She said sometimes a woman would go as a cook in the interior and they would  then be forced to become a sex worker.

“If a man want to sleep with you and in some cases some women refuse, that man would beat them bad; they have to do it, is like an obligation. And then some sex workers even if they have condoms as she believes in safe sex some men would tell them ‘I ain’t sexing with no condom you is a bad woman is bush you deh…’”

Transportation also is a problem for women as some are thrown into the “back of trucks like bags,” and as a woman in the field she could not sit and see women continue to be exploited and abused and not do anything.

She recalled her own experience when she and another woman miner were forced to walk for miles because the men on a tractor – the only means of transportation – refused to allow them to board.
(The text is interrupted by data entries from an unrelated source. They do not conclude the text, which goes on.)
First-principles data

Within PET-OMat-S (machine-learned potential), cubic double perovskite strontium nickel molybdate (+4.5% shear strain between [001] and [110]) is found to have a strain-induced change in total energy of -0.658 meV per atom and a τ$_{shear}$ of 3.319 GPa.
A freestanding sheet of Sb$_{2}$TaNbS$_{8}$ (-0.5% biaxial strain in its plane) was studied in DFT (PBE), where its strain-induced change in total energy equals 0.570 meV per atom and its mean in-plane 2D stress (positive = tensile) equals -0.465 N/m.
Within PET-MAD-S 1.6+D3(BJ) (machine-learned potential), 21R-silicon carbide (R3m) (+3% uniaxial strain along [0001]) is found to have a strain-induced change in total energy of 13.72 meV per atom and a uniaxial tensile stress (negative in compression) of 14.25 GPa.
Within PET-MAD-S 1.6 (machine-learned potential), LaAg2In (Fm-3m) (+1.5% biaxial strain in the (110) plane) is found to have a strain-induced change in total energy of 1.714 meV per atom and a mean in-plane normal stress in the tension-positive convention of 0.785 GPa.
zinc tin nitride (ZnSnN$_{2}$) (R3m) (-2% biaxial strain in the (0001) plane) was studied in DFT (PBEsol), where its strain-induced change in total energy equals 11.16 meV per atom and its mean in-plane normal stress in the tension-positive convention equals -6.699 GPa.
bismuth oxyselenide (Bi$_{2}$O$_{2}$Se) (I4/mmm) (+3% uniaxial strain along [001]) was studied in MACE-MPA-0+D3(BJ) (machine-learned potential), where its strain-induced change in total energy equals 5.597 meV per atom and its uniaxial tensile stress (negative in compression) equals 3.162 GPa.
Within DFT (PBEsol), thallium bismuth selenide (TlBiSe$_{2}$) (R$\bar{3}$m) (-1% biaxial strain in the (0001) plane) is found to have a strain-induced change in total energy of 1.279 meV per atom and a mean in-plane normal stress in the tension-positive convention of -0.675 GPa.
In5GaN6 (P3m1) (-3% biaxial strain in the (0001) plane) was studied in DFT (PBEsol), where its strain-induced change in total energy equals 23.15 meV per atom and its mean in-plane normal stress in the tension-positive convention equals -8.485 GPa.
Within r2SCAN meta-GGA, ordered Ta$_{0.25}$Nb$_{0.75}$P (Pmm2) (+1.2% biaxial strain in the (010) plane) is found to have a strain-induced change in total energy of 4.512 meV per atom and a mean in-plane normal stress in the tension-positive convention of 3.860 GPa.
CaHfTa$_{2}$O$_{8}$ (P2) (-1.6% uniaxial strain along [001]) was studied in DFT (PBE), where its strain-induced change in total energy equals 1.989 meV per atom and its uniaxial tensile stress (negative in compression) equals -2.990 GPa.
MgZn$_{2}$SeTe$_{2}$ (Imm2) (-0.8% biaxial strain in the (001) plane) was studied in PET-OMat-S+D3(BJ) (machine-learned potential), where its strain-induced change in total energy equals 0.608 meV per atom and its mean in-plane normal stress in the tension-positive convention equals -0.448 GPa.
Within MACE-MPA-0 (machine-learned potential), iron(III) oxide (Fe$_{2}$O$_{3}$) (R$\bar{3}$c) (+3% biaxial strain in the (0001) plane, other dimensions held) is found to have a strain-induced change in total energy of 27.77 meV per atom and a mean in-plane normal stress in the tension-positive convention of 13.56 GPa.
Within PET-OMat-S (machine-learned potential), manganese(II) sulfide (MnS) (P6$_{3}$/mmc) (-1.6% uniaxial strain along [11-20]) is found to have a strain-induced change in total energy of 0.961 meV per atom and a uniaxial tensile stress (negative in compression) of -1.463 GPa.
Within PET-OMat-S (machine-learned potential), a freestanding sheet of Hf$_{2}$TiSe$_{6}$ (+2% uniaxial strain in its plane, at right angles to a shortest lattice vector) is found to have a strain-induced change in total energy of 2.865 meV per atom and a σ$_{2D}$ (uniaxial, tensile positive) of 1.154 N/m.
wurtzite SiGe (P63mc) (+0.8% biaxial strain in the (10-10) plane) was studied in DFT (PBE), where its strain-induced change in total energy equals 1.548 meV per atom and its mean in-plane normal stress in the tension-positive convention equals 1.387 GPa.
MgSn$_{7}$O$_{8}$ (I4mm) (+3.6% shear strain between [100] and [001]) was studied in PBE+D3(BJ), where its strain-induced change in total energy equals 1.269 meV per atom and its τ$_{shear}$ equals 0.638 GPa.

“We meet to that junction to catch the tractor and it was loaded with these men so we run and flag it down and there was this guy from Ann‘s Grove who said, ‘This tractor nah carry whore, none whore nah travel yah,’” Broomes recalled.

She said they protested but the driver of the tractor refused to allow them to board as the man said “Whores does crass dem” and the other men agreed with his sentiment by their silence.
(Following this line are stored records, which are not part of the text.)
Simulation summary

With ωB97M-V without VV10//ωB97X-D3(BJ), we obtain for gaseous HfCl(NH2)3 (name: triamidochlorohafnium) a permanent electric dipole moment of 2.66 D.
With ωB97M-V without VV10//ωB97X-D3(BJ), we obtain for gaseous RhCp(NH3) (name: ammine(cyclopentadienyl)rhodium) a permanent electric dipole moment of 5.07 D.
With ωB97M-V without VV10//ωB97X-D3(BJ), we obtain for gaseous CF3Br (name: bromotrifluoromethane) a permanent electric dipole moment of 0.60 D and an isotropic static electronic polarizability of 5.75 Å³.
Calculations on gaseous SbCl2I with PBE0-D3(BJ) yield a permanent electric dipole moment of 2.20 D, an orbital energy of the HOMO of -7.95 eV, a theoretical HOMO–LUMO gap of 5.60 eV, a ZPE of 7.5 kJ mol⁻¹, a molar entropy under standard conditions of pressure, 298 K of 365 J/(mol K) and an ω of the strongest IR band (harmonic) of 356 cm⁻¹.
Calculations on an isolated pair of neutral Cu and Re atoms (lowest electronic state found, positive if the Re end is positive) with scalar-relativistic r²SCAN yield a dipole at 0.35 Å internuclear separation of -1.53 D, a dipole at 0.4 Å internuclear separation of 1.22 D, a dipole at 0.45 Å internuclear separation of 2.44 D, a dipole at 0.5 Å internuclear separation of 2.93 D, a dipole at 0.6 Å internuclear separation of 2.30 D and a dipole at 0.7 Å internuclear separation of 2.75 D.
Calculations on gaseous [MgMe2]2 with PBE0-D3(BJ) yield a permanent electric dipole moment of 0.02 D, an orbital energy of the HOMO of -6.64 eV, a theoretical HOMO–LUMO gap of 5.90 eV, a ZPE of 362.7 kJ mol⁻¹, a molar entropy under standard conditions of pressure, 298 K of 486 J/(mol K) and an ω of the strongest IR band (harmonic) of 581 cm⁻¹.
Calculations on gaseous WF6(NMe3) with PBE0-D3(BJ) yield a permanent electric dipole moment of 5.73 D, an orbital energy of the HOMO of -9.18 eV, a theoretical HOMO–LUMO gap of 5.86 eV, a ZPE of 368.9 kJ mol⁻¹, a molar entropy under standard conditions of pressure, 298 K of 467 J/(mol K) and an ω of the strongest IR band (harmonic) of 666 cm⁻¹.
Calculations on gaseous SiMe3(OtBu) (name: (tert-butoxy)trimethylsilane) with ωB97M-V without VV10//ωB97X-D3(BJ) yield a permanent electric dipole moment of 0.99 D.
Calculations on gaseous BiH2(hmds) (hmds: bis(trimethylsilyl)amido) with PBE0-D3(BJ) yield a permanent electric dipole moment of 1.29 D, an orbital energy of the HOMO of -6.66 eV, a theoretical HOMO–LUMO gap of 5.78 eV, a ZPE of 634.0 kJ mol⁻¹, a molar entropy under standard conditions of pressure, 298 K of 577 J/(mol K) and an ω of the strongest IR band (harmonic) of 1792 cm⁻¹.
With ωB97X-D3(BJ), we obtain for gaseous MoO(SiH2ClO)ClI2 a magnitude of the dipole moment of 2.78 D.
With ωB97M-V without VV10//ωB97X-D3(BJ), we obtain for gaseous MoCl3(NEtMe) (name: trichloro(ethylmethylamido)molybdenum) a permanent electric dipole moment of 5.65 D.
With ωB97X-D3(BJ), we obtain for gaseous MoHClI4 a magnitude of the dipole moment of 1.86 D.
With scalar-relativistic r²SCAN, we obtain for the N–La pair (neutral atoms, isolated) (for the lowest state found, signed by the polarity of the lanthanum end) a dipole at 0.5 Å internuclear separation of 1.75 D, a dipole at 0.6 Å internuclear separation of 3.22 D, a dipole at 0.7 Å internuclear separation of 3.25 D, a dipole at 0.8 Å internuclear separation of 1.46 D, a dipole at 0.9 Å internuclear separation of 2.29 D and a dipole at 1 Å internuclear separation of 2.58 D.
Calculations on gaseous Ni(C2H4)(CO) (name: carbonyl(ethylene)nickel) with ωB97M-V without VV10//ωB97X-D3(BJ) yield a permanent electric dipole moment of 1.41 D.
With scalar-relativistic r²SCAN, we obtain for the Li–Nb pair (neutral atoms, isolated) (for the lowest state found, signed by the polarity of the niobium end) a dipole at 0.1 Å internuclear separation of 0.48 D, a dipole at 0.125 Å internuclear separation of 0.47 D, a dipole at 0.15 Å internuclear separation of 0.48 D, a dipole at 0.2 Å internuclear separation of 0.52 D, a dipole at 0.25 Å internuclear separation of 0.57 D and a dipole at 0.3 Å internuclear separation of 0.42 D.
Calculations on an isolated pair of neutral Fe and Se atoms (lowest electronic state found, positive if the Se end is positive) with scalar-relativistic r²SCAN yield a dipole at 0.6 Å internuclear separation of 2.55 D, a dipole at 0.7 Å internuclear separation of 1.45 D, a dipole at 0.8 Å internuclear separation of -0.79 D, a dipole at 0.9 Å internuclear separation of -0.49 D, a dipole at 1 Å internuclear separation of -0.14 D and a dipole at 1.1 Å internuclear separation of 0.87 D.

“So we had to do it by foot for two days…” Broomes related with a sad shake of her head.

And if a woman does not own a dredge in the interior and have your husband there is no respect given by the men. The association is hoping to remove the stigma associated with women working in the interior, as many people believe that they are all sex workers, although their position is that even if a woman is a sex worker she should be respected.

“You have to carry yourself in a certain manner and earn that respect from them, because if you don’t your husband would have to become involved because the men don’t respect you. The interior is a world by itself,” Broomes said.
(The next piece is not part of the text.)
[transition-state theory on r2SCAN+rVV10] amorphous SiO₂ with one OH group per six Si atoms (Si₃₆O₇₅H₆ model), reaction Si-OH + NH3 → Si-NH2 + H2O of one molecule with one Si-OH bond, at one 1.61 Å bond in a linkage with Si–O–H angle 131°, chosen for a low saddle-point energy, nearest neighbours 4 O for the attacked Si and 1 H plus 1 Si for the leaving O (remark: not checked against measurements; the glass is a bond-switching model; other bonds change too; the highest of 2 saddles; no tunnelling or back reaction): log10 of the prefactor in s⁻¹ (including the zero-point term, 900 °C) = 11.0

The cooks in camp have no bathrooms, and the same way the men sometimes have to climb high to relieve themselves the woman is also forced to follow suit.

The association hopes to form sub-committees in all the regions so that women throughout the country in the industry will receive some form of representation.

“Mining is the largest industry in all the industries we have in Guyana… we three times bauxite, they don’t pay royalty and tax we do, we handing the GRA three billion in taxes, but yet it is so filthy,” Broomes said.

Broomes said women want to get into the interior not just to do mining but to drive heavy duty vehicles and other jobs because they are high-paying jobs.

“Women should not be scared because they are vulnerable,” she said.

The association said it is unfair for women to be ridiculed when they leave their children and go into the interior to work. For example, she said, a woman as a cook can earn as much as $150,000 per month, and if she has hungry children at home she can afford to pay someone to take care of them.

“They can make a sacrifice for six months and make money; it is the same way women leave their children and go to Barbados or America to work.”

There are also women in the interior who have children that do not attend school and this is another issue the association hopes to address.

Broomes has been a miner for some twenty-six years and told the Sunday Stabroek that she actually grew up in the industry, since her parents were into mining. The Bartician said that as a child she looked forward to spending time in the interior and it was there she learnt to drive outboard engines and trucks. She is married with three children – one has his own business and the two youngest attend School of the Nations. She recalled that when her business was young she was forced to leave her children at times in the interest of the business.

“Sometimes my belly so big it bracing the steering wheel when I driving, but I had to do it,” the woman recalled.